One of the first big revelations of "The Matrix Resurrections" is that the machines never returned Neo's body after he sacrificed himself. It's certainly an intriguing plot point, but one nobody would bat an eye at ... unless they were familiar with "The Matrix Online," an MMO active in the late aughts.

The game was meant as a follow-up to the original trilogy, with the Wachowskis not particularly intent on making a fourth movie. In a 2005 interview with IGN, the Wachowskis said that they wanted an MMO because — like their movies — it required people to be active participants rather than passive observers: "Those are the people, the people who thought about it, who worked at it, who we ultimately made the trilogy for and it now makes perfect sense to us that they should inherit the storyline."

Sounds like proof that this was canon, right? Nope. Ben Chamberlain, the last full-time developer to work on "The Matrix Online," told Eurogramer in 2021 that "I don't think we ever worried about whether our game was canon. I don't think anyone who worked on it ever thought that anything we were doing would be regarded as canonical in the same way that the movies were."

This is just a way of saying that the game is not canon, despite massive speculation. The game infamously saw the assassination of Morpheus, but in "Resurrections" we find out that Morpheus instead became the head of the council and died of other causes.

But there's one detail that carried over from "The Matrix Online," and it's the inciting incident of the game: Neo's body was never returned by the machines, and interested parties want it back. It's hard to imagine that Lana Wachowski didn't have that in mind.

The swooping birds are a deja vu glitch

The first "Matrix" movie introduces the dangers of deja vu via a black cat. After Neo sees the same cat twice, he's informed that deja vu is a sign of a glitch in the Matrix, an indicator that something's wrong. It's hard not to get a sense of deja vu in this movie, which is by design — after all, "Resurrections" is both textually and subtextually about making another "Matrix" movie. As such, there's at least one overt reference to this: The Analyst's black cat named Deja Vu, who Tom Anderson does not like.

But there's one more instance of deja vu that's easy to miss, unless you're paying close attention.

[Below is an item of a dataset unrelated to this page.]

r2SCAN predicts that a (001) slab of monoclinic ordered IrGe0.75Si0.25 [Pm, no. 6] (Ge termination above Ir) has a work function of 4.65 eV.

HSE06 gives the (010) surface of Ba3CaSi2 [Ibam] (ending in Ba over Si, from the bulk band edges) an ionization potential of 1.92 eV.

During the montage showing Tom's day-to-day life, we see a cluster of birds flying through the sky multiple times. They fly forward before swooping backwards. What's easy to miss is that the exact same birds fly in the exact same loop outside the exact same window — they're a glitch. It's not a coincidence they show up around the same time as Bugs and Morpheus, and it's certainly not a coincidence that we watch a similar group of birds dissolve mid-swoop towards the end of the movie.

The Blue glasses

It was obvious from the beginning that the Analyst was keeping Neo placated as Tom Anderson. After all, he was — in perhaps the least subtle part of "Resurrections" — the one prescribing the blue pills. (The black cat named Deja Vu is another obvious clue something is up.) There's also another detail about him, one that's striking but easy to overlook: the blue frames of his glasses.

We don't find out that the Analyst is the one behind the new Matrix until most of the way through "Resurrections," at which point he removes his glasses for most of the remaining runtime.

His glasses act as his personal blue pill in a way — he gets to see the artificial world he built. When he needs to get aggressive, he removes his glasses, as if to demonstrate that he's not hiding anymore. We do see him wearing the blue glasses one more time — at the very end, after Neo and Trinity break into his residence and reveal that they've taken over the Matrix.